The look for the finished building, while certainly of interest to all, was not the key to success for The Levy Partnership, however. Going back to the original goals of the study, Dentz reviews the key metrics in his initial evaluative summary.
1. Impact on heating and cooling energy use.
Pre- and post-retrofit energy bills have been collected. The post-retrofit monitoring is required by NYSERDA, with all data weather-normalized and included in a final report. A total space conditioning energy savings of 36% or 7,803 kWh demonstrates a significant improvement over performance prior to the retrofit. Furthermore, anecdotal evidence from the owner and tenants report improved comfort levels within the structure. All tenants were asked to rate their thermal comfort level before and after the retrofit from 1 to 5 (1=poor; 5=excellent), the average rating went from 1.7 to 4.8!
The R-24, continuous insulation (ci) provided by the StoLite Panel system eliminates thermal bridging and associated heat loss, creating a more energy-efficient structure.
2. Impact on air tightness of the building envelope.
The system includes a liquid-applied air and moisture barrier that has been independently tested to show they achieve low levels of air intrusion through the exterior wall construction, which helps reduce energy needs in both heating and cooling seasons.
For the Burt Street Apartments, blower door tests have been conducted prior to the retrofit to establish baseline performance. Because the building does not have a common corridor, each apartment is entered separately from an outside walkway on each floor. Therefore, whole building leakage could not be tested easily. A sampling strategy was utilized with blower door tests conducted in half of the units.

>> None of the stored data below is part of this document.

First-principles data

| Compound | Space group | Case | measured | Method | Remark | Result |
|---|---|---|---|---|---|---|
| As2CaNi2O8 | R-3 | - | - | PBE+U | - | magnetic moment 0.00 μB per atom |
| Ca2OF2 | Cmmm | at 1.5 GPa | - | DFT-LDA | doubtful | hole effective mass (harmonic mean over directions) 2.532 m_0 |
| CSnTaV | Pmm2 | - | - | PET-MAD-S 1.6 (machine-learned potential) | - | average volume per atom 17.4 Å³ per atom |
| SnSi3O8 | P3 | - | - | rigid-ion Morse (force field) | - | average volume per atom 18.5 Å³ per atom |
| HfIn2O4Pb | P-3m1 | - | - | DFT (PBE) | doubtful: it includes the strain energy of another functional's geometry | formation energy per atom -1.60 eV/atom |
| Hg2SeTe | P-4m2 | - | - | Stillinger-Weber (force field) | - | Voigt–Reuss–Hill shear modulus 16.10 GPa; Young's modulus (Voigt–Reuss–Hill average) 43.29 GPa; elastic constant C11 69.30 GPa; elastic constant C12 31.13 GPa; elastic constant C13 38.63 GPa; elastic constant C33 62.68 GPa |
| Al2Bi2Te3 | R-3m | - | - | PBE+D3(BJ) | - | formation energy per atom -0.23 eV/atom |
| HfTi3Si4 | Pmmm | - | - | DFT-LDA | - | average volume per atom 14.5 Å³ per atom |
| CN2Ti3 | Immm | ε_biax = -1.2% in the (010) plane | - | WC | - | computed energy band gap 0.00 eV |
| MoN2Zr | P-6m2 | - | - | PET-OMat-S (machine-learned potential) | without LO-TO splitting | highest Γ-point phonon frequency 579 cm⁻¹ |
| CSiTaTi | R3m | - | - | MACE-MPA-0 (machine-learned potential) | - | elastic constant C44 54.04 GPa; ν_H 0.337; polycrystalline P-wave velocity 5.462 km/s; transverse elastic wave velocity in the polycrystal 2.707 km/s; Debye temperature (elastic) 379.6 K |
| Hf2O6PbSr | Fm-3m | - | - | SevenNet-0 (machine-learned potential) | without LO-TO splitting | highest Γ-point phonon frequency 824 cm⁻¹ |
| cubic stannous telluride | - | ε_biax = -1% in the (110) plane | - | PET-MAD-S 1.6 (machine-learned potential) | - | elastic strain energy 1.402 meV per atom; ⟨σ_∥⟩ (tension positive) -0.707 GPa |
| Ga5N8Sc3 | P3m1 | - | - | DFT (PBE) | - | hole effective mass (harmonic mean over directions) 0.647 m_0; Voigt–Reuss–Hill shear modulus 65.96 GPa; Young's modulus (Voigt–Reuss–Hill average) 172.9 GPa; elastic constant C11 260.7 GPa; elastic constant C12 103.5 GPa |
| Ba2O9SrTi3 | P4mm | ε_biax = -0.8% in the (001) plane | - | PET-MAD-S 1.6 (machine-learned potential) | - | elastic strain energy 1.517 meV per atom; ⟨σ_∥⟩ (tension positive) -2.427 GPa |
| rock-salt BaTe | Fm-3m | +1.2% uniaxial strain along [001] | - | r2SCAN meta-GGA | - | elastic strain energy 1.321 meV per atom; uniaxial tensile stress (negative in compression) 0.783 GPa |
| HfSi4Ta3 | Pm | - | - | MS2 | - | N(E) within ~0.2 eV of E_F 0.492 states/eV per atom |
| lanthanum lutetium oxide | P3m1 | uniaxially strained by -0.75% along [11-20] | - | DFT (PBEsol) | - | cell parameter a 3.742 Å; unit-cell parameter c 5.858 Å; density 8.521 g/cm3; average nearest-neighbour interatomic distance 2.253 Å; smallest first-neighbour distance of lanthanum 2.319 Å; longest La–neighbour distance in the first coordination sphere 2.622 Å |
| Mo2Se3Te | P3m1 | uniaxially strained by +1.2% along [11-20] | - | PBE+D3(BJ) | - | cell parameter a 3.335 Å; unit-cell parameter c 12.94 Å; density 7.362 g/cm3; average nearest-neighbour interatomic distance 2.560 Å; smallest first-neighbour distance of molybdenum 2.526 Å; longest Mo–neighbour distance in the first coordination sphere 2.708 Å |
| S2WZr | Pmm2 | uniaxially strained by -3% along [010] | - | PW91 | - | N(E) within ~0.2 eV of E_F 0.515 states/eV per atom; mean Fermi velocity ⟨v_F⟩ 4.673 10⁵ m/s |
| tetragonal caesium superoxide | - | external pressure of 4 GPa | - | r2SCAN meta-GGA | - | lowest zone-center optical phonon frequency (negative if imaginary) 181.3 cm⁻¹ |
| Hg2STe | R-3m | - | - | PET-OMat-S (machine-learned potential) | - | bulk modulus B 52 GPa |
| diamond (carbon) | - | - | smallest direct gap = 7.3 eV (diamond, Γ25'v to Γ15c) | revPBE | - | computed direct band gap 5.582 eV |
| BCr2HoP | Cmcm | - | - | DFT (PBE) | - | formation energy per atom -0.51 eV/atom |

After testing, it was estimated that the facade restoration provided an air leakage reduction of 11%.
The process and costs for the project have been documented from production through installation. The total costs demonstrate that this project is not only cost-effective but also significantly less costly than most other deep energy retrofit approaches to building envelope remediation. The final tally include labor costs and materials costs of $10.35/ft² and $9.68/ft², respectively. Opportunities to streamline the process, according to The Levy Partnership, include scheduling installations to avoid cold months and coordinating material delivery more precisely. Overall, the team was very satisfied with the results of the retrofit. Malcarne summarizes, “I would definitely work with StoLite again.”

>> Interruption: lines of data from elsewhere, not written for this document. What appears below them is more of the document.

First-principles data

crystal & space group & system & functional & remark & result & experiment \\
\hline
baddeleyite-type HfO2 & - & - & r2SCAN0 & - & ΔEf -3.9 eV per atom & formation enthalpy = -1145 kJ/mol (monoclinic) \\
rock-salt BaSe & #225 & geometry optimized at the r²SCAN+rVV10 level & HSE06, changed by as much as spin-orbit coupling changes the semilocal one & - & calculated band-gap energy 2.7 eV & band gap = 3.7 eV \\
B2 TiNi & Pm-3m & - & revTPSS & - & net spin moment 0.0 μ_B/atom & - \\
InSmBa2Te5 & #36 & geometry optimized at the r²SCAN+rVV10 level & TASK & 4f levels left out & calculated smallest direct band-gap energy Eg,dir 1.46 eV & - \\
dolomite (CaMgC2O6) & - & - & PET-OMATPES (a learned potential that was trained on r2SCAN), at its own relaxed structure and not DFT's & - & ΔEf -2.3 eV per atom & formation enthalpy = -2330 kJ/mol (298.15 K, Holland-Powell assessment of calorimetry and phase equilibria) \\
AlGdO3 perovskite & - & - & HSE06 hybrid DFT & of the electrons alone, at long wavelengths & optical index n 1.98; birefringence 0.0270 & - \\
Ag2WO4 & Pnn2 & - & r2SCANh & - & calculated band-gap energy 3.0 eV & optical gap = 3.22 eV (at an unstated temperature, on a commercial sample) \\
B20 CoSi & P213 & - & AM05 & - & elastic stiffness coefficient c33 423 GPa; elastic stiffness coefficient c44 134 GPa; elastic stiffness coefficient c66 134 GPa & C44 = 115.9 GPa (single crystal, 300 K) \\
B31 NiSi & - & - & r2SCAN meta-GGA & - & lattice parameter a 5.105 angstrom; b-axis lattice constant 3.353 angstrom; cell length c 5.559 angstrom & a = 5.173, b = 3.338, c = 5.605 Å (diffraction, on the paper's own axes) \\
BiTl2P2S7 & #15 & geometry optimized at the r²SCAN+rVV10 level & an optimally tuned hybrid with spin-orbit coupling & - & calculated smallest direct band-gap energy Eg,dir 2.70 eV & - \\
CuLaOS & #129 & - & RPBE & - & lattice parameter a 4.037 angstrom; cell length c 8.687 angstrom & a = 3.996, c = 8.517 Å (powder, X-ray diffraction) \\
SnZnCu2S4 & #82 & at the r2SCAN geometry & PBE0 & - & calculated smallest direct band-gap energy Eg,dir 1.96 eV & - \\
ordered chalcopyrite SnZnP2 & - & - & r2SCAN+D3 & the highest of several in any direction & Γ-point LO phonon wavenumber 366 cm^-1 & - \\
LiCsSO4 & #62 & - & optB86b-vdW & - & lattice parameter a 8.561 angstrom; b-axis lattice constant 5.460 angstrom; cell length c 9.601 angstrom & a = 8.82, b = 5.456, c = 9.456 Å (diffraction, on the paper's own axes) \\
perovskite KNiF3 & Pm-3m & - & HSE06 hybrid DFT & - & average volume per atom 13 Å³/atom & - \\
marcasite-type RuSb2 & - & - & DFT (PBE) & - & ΔEf -0.2 eV per atom & formation enthalpy = -50.4 kJ/mol, or -0.174 eV per atom (give or take 0.016, by direct synthesis calorimetry) \\
RhSb3 & #204 & - & OFR2 & - & lattice parameter a 9.252 angstrom & a = 9.232 Å (skutterudite, 298 K) \\
FeBr2 & P-3m1 & - & revPBE & it relaxed far from the starting structure & spin contribution to the Fe magnetic moment 3.52 Bohr magnetons & ordered moment = 4.4 μB (hexagonal, for Fe, neutron diffraction) \\
Ti3SiC2 & #194 & - & PBE+D3 & - & net spin moment 0.0 μ_B/atom & - \\
zinc-blende CdTe & #216 & - & B3LYP & - & G_iso 14.9 GPa; orientation-averaged Young's modulus 39.0 GPa; aggregate Poisson's ratio 0.309; elastic stiffness coefficient c11 46.6 GPa; elastic stiffness coefficient c12 27.9 GPa; elastic stiffness coefficient c13 27.9 GPa & shear modulus = 14.2 GPa, Young's modulus = 35.9 GPa (ceramic, 298 K, hot pressed), Poisson's ratio = 0.41 (zincblende), C11 = 53.5 GPa (300 K), C12 = 36.8 GPa (298 K) \\
CuB2O4 & I-42d & - & BLYP & - & average volume per atom 9 Å³/atom & volume = 8.82 Å³/atom (diffraction) \\
cubic ZnKF3 & - & - & DFT-LDA & - & low-frequency dielectric constant 9 & static permittivity = 8.85 \\
baghdadite (ZrCa3Si2O9) & - & - & r2SCAN+D3 & - & lattice parameter a 7.351 angstrom; b-axis lattice constant 10.137 angstrom; cell length c 10.388 angstrom; β 91.06 degrees & - \\
rock-salt PdH & - & - & OFR2 & - & ΔEf -0.1 eV per atom & - \\
sulvanite-type NbCu3S4 & - & at the r2SCAN geometry & an optimally tuned hybrid with spin-orbit coupling & - & calculated smallest direct band-gap energy Eg,dir 3.40 eV & - \\
A15 PbNb3 & - & - & revTPSS & - & net spin moment 0.0 μ_B/atom & - \\
rock-salt ZrC & - & - & r2SCAN+D4 & - & lattice parameter a 4.704 angstrom & a = 4.68 Å (fcc) \\
Tl3PS4 & #62 & geometry optimized at the r²SCAN+rVV10 level & DD-RSH-CAM with spin-orbit coupling & - & calculated smallest direct band-gap energy Eg,dir 2.73 eV & band gap = 2.2 eV (from P K emission and absorption edges, error 0.3 eV, X-ray emission and absorption) \\
spinel Cr2MnS4 & - & - & optB88-vdW & - & net spin moment 0.1 μ_B/atom & saturation moment per atom = 0.1857 μB (powder, 4.2 K, magnetisation) \\
Bi4Pb7Se13 & #12 & - & rev-vdW-DF2 & - & average volume per atom 30 Å³/atom & volume = 28.80 Å³/atom (300 K, diffraction) \\
Cu2ZnGeSe4 & I-4 & - & r2SCAN-L & - & average volume per atom 22 Å³/atom & Cu2ZnGeSe4 (I-42m): volume = 21.73 Å³/atom (diffraction) \\
perovskite YTiO3 & Pnma & - & vdW-DF3-opt2 & without LO-TO splitting & ω_max(Γ) 536 cm^-1 & highest zone-centre phonon = 650 cm⁻¹ (single crystal, 80 K, polarized Raman scattering) \\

Still, anything else beyond the project’s mandated findings might only be considered a bonus – great news for the building owner, contractor or architect, but not a requirement for NYSERDA-sponsored evaluations and demonstrations of today’s best deep energy retrofits. Yet cost-effectively adding substantial amounts of insulation should enhance the building, neighborhood, and communities, making it a better place for all while also becoming more sustainable to operate, says The Levy Partnership.

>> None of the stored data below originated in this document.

We ran PBE on the (100) facet of Si₅C (space group Imm2) (d_slab = 7.1 Å) and found that its calculated VBM–CBM gap is 0.0 eV.

When the (110) facet of Ti₂RuCu (space group P4/mmm) (d_slab = 4.3 Å) is calculated with rev-vdW-DF2, the average DOS within approximately ±0.2 eV of the Fermi level is 1.083 states/eV per atom.

We ran PBE on rubidium nickel chloride (RbNiCl₃) (space group P6₃/mmc) and found that its largest atomic spin magnetic moment is 1.479 Bohr magnetons. When RbNiCl3 (P63/mmc) is measured, the ordered moment is 1.2 μB (for Ni, neutron diffraction).

When ordered Ge₀.₇₅Si₀.₂₅O₂ (space group P2/m) is calculated with PBE, the calculated largest Eg near the Fermi energy is 1.773 eV and the calculated energy gap between occupied and unoccupied states is 1.773 eV.

We ran PBE on the (112̄0) facet of In₂AlP₂As (space group P3m1) (d_slab = 4.2 Å) and found that its average distance from each atom to its closest neighbor is 2.438 Å, its extent of the slab's atomic coordinates along the surface normal is 2.962 Å and its minimum interatomic distance is 2.311 Å.

When a neutral missing Na atom in NaCrSe₂ (space group R3̄m) (calculated in a cell of 28 atoms) is calculated with PBEsol, the average outward breathing displacement of the defect's nearest neighbours is -0.002 Å and the largest displacement of a host atom is 0.078 Å.

We ran r2SCAN on Zn₄Sn₄SbP₇ (space group P1) and found that its direction-averaged hole mass mh (harmonic mean) is 0.167 m0 and its mixing energy relative to ZnSnSb₂ and ZnSnP₂ in the I4̄2d structure is 24.65 meV atom⁻¹.

We ran rVV10 on substitutional Sn on the Ga site (site 1 of 2) in GeGa₂Sb₂Te₇ (space group P3m1) (1 in every 8 substituted) and found that its average DOS within approximately ±0.4 eV of the Fermi level is 0.447 states/eV per atom.

When a neutral In vacancy in InGaAl2N4 (space group P-42m) (64-atom cell) is calculated with r2SCAN, the cell spin magnetic moment is 3 Bohr magnetons and the largest atomic spin magnetic moment is 0.504 Bohr magnetons.

When a nanosheet of ordered W₀.₅Mo₀.₅O₃ (space group Pm) (1-layer-thick film) is calculated with PBE0@PBE (remark: doubtful), the electron affinity is 6.8 eV.

When the (112̄0) facet of B₂NP (space group R3m) (d_slab = 8.7 Å) is calculated with LDA, the ionisation energy is 5.0 eV.

When the (100) surface of LiLaBi2 (space group P4/nmm) (9.1 Å film) is calculated with PBEsol, the vacuum work function is 3.8 eV.

We ran GLLB-SC on a nanosheet of ordered WS₁.₅Se₀.₅ (space group P2/m) (N = 2 layers) (remark: doubtful) and found that its effective mass of electrons is 0.67 m0.

When the (10-10) surface of Fe2Ni (space group P-3m1) (13.5 Å film) is calculated with PW91, the vacuum work function is 4.0 eV.

When KFeCl₃ (space group Pnma) is calculated with MACE-MPA-0 (machine-learned potential), the atomic volume is 25 Å3/atom. Experimentally, it has a volume of 23.71 Å³/atom (diffraction).

When Bi₄AsTe₄Br (space group C2/m) is calculated with HSE06 (remark: doubtful: the step to a band edge, which was taken from another method's bands, may not hold here), the calculated VBM–CBM gap is 0.0 eV.

When Na₂HfWO₆ (space group R3̄) is calculated with PBE (remark: doubtful), the effective mass of electrons is 0.54 m0.

We ran r2SCAN+D3(BJ) on a neutral H interstitial in bixbyite In2O3 (space group Ia-3) (40-atom cell, In-rich) (remark: doubtful: it includes the strain energy of another functional's geometry) and found that its E_f is 0.6 eV.

We ran MACE-MPA-0 (machine-learned potential) on a neutral missing N atom (site 3 of 4) in Ti₂AlN₃ (space group P1̄) (36-atom simulation cell, with respect to the elemental phases) and found that its E_f is 2.8 eV.

We ran PBEsol on the (100) facet of CaBGeP (space group P4/nmm) (d_slab = 4.0 Å) (remark: doubtful) and found that its average DOS within approximately ±0.2 eV of the Fermi level is 0.255 states/eV per atom.

We ran PBEsol on substitutional Pt on the Rh site in B2 AlRh (with 25% platinum) and found that its lattice parameter a is 2.996 Å, its average of the 8 shortest interatomic distances from the doping site is 2.595 Å and its relative change in mean atomic volume is 2.411 %.

When Ti₃CN₂ (space group C2/m) is calculated with PET-OMat-S (machine-learned potential), the E_f is -1.5 eV per atom.

We ran AM05 on substitutional Al on the Si site in Cs₂SiSe₄ (space group P1̄) (1 in every 4 substituted) and found that its calculated largest Eg near the Fermi energy is 1.703 eV and its calculated energy gap between occupied and unoccupied states is 0.000 eV.

We ran PBEsol on Te₄S₅ (space group P1) (remark: doubtful) and found that its orientationally averaged electronic relative permittivity εr,∞ is 16.27 and its directionally averaged long-wavelength refractive index is 4.034.

We ran MEAM (force field) on MnFe2Co (space group Imma) and found that its θD from elastic constants is 436.9 K.

When PtPd₂ (space group P3̄m1) is calculated with PBEsol (remark: doubtful), the average DOS within approximately ±0.4 eV of the Fermi level is 1.526 states/eV per atom.

When the (001) facet of sodium sulphide (Na₂S) (space group Pnma) (d_slab = 16.6 Å) is calculated with HSE06@PBE, the calculated minimum direct band gap is 2.905 eV.

We ran PBEsol on the (001) facet of rock-salt zirconium mononitride (d_slab = 13.7 Å) and found that its surface energy σ is 1.6 J m-2.

We ran rev-vdW-DF2 on substitutional Br on the Se site (next to 2 Mo and 1 W) in WMoS₃Se (space group Pm) (1 in every 4 substituted) (remark: doubtful: it includes the strain energy of another functional's geometry) and found that its substitutional energy is 1.0 eV.

We ran LDA on Ta substituting for Zr in ZrTiSi2 (space group P21/m) (12.5% Ta) and found that its average DOS within approximately ±0.4 eV of the Fermi level is 0.366 states/eV per atom.

When a (001) surface slab of cesium iodide (CsI) (slab thickness of about 8 Å) is calculated with HSE03, the calculated VBM–CBM gap is 4.7 eV.

When a nanosheet of hafnium ditelluride (HfTe₂) (space group P3̄m1) (N = 3 layers) is calculated with PBE+D3(BJ), the average distance from each atom to its closest neighbor is 2.872 Å, the height difference Δz between the highest and lowest atoms is 16.79 Å and the average layer spacing d_avg is 6.595 Å.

The project’s sponsor agrees. “One of the things we sometimes wrestle with at NYSERDA is the notion of curb appeal,” says NYSERDA’s Carver. “There are all kinds of far-out designs that people have come up with for energy-efficient buildings, but will the average homeowner latch onto them? Many of them want something that looks like a traditional home. So the fact that we can do this retrofit and preserve or even improve the appearance of the building and make it look like it’s any other apartment building -- that’s a huge plus for us.”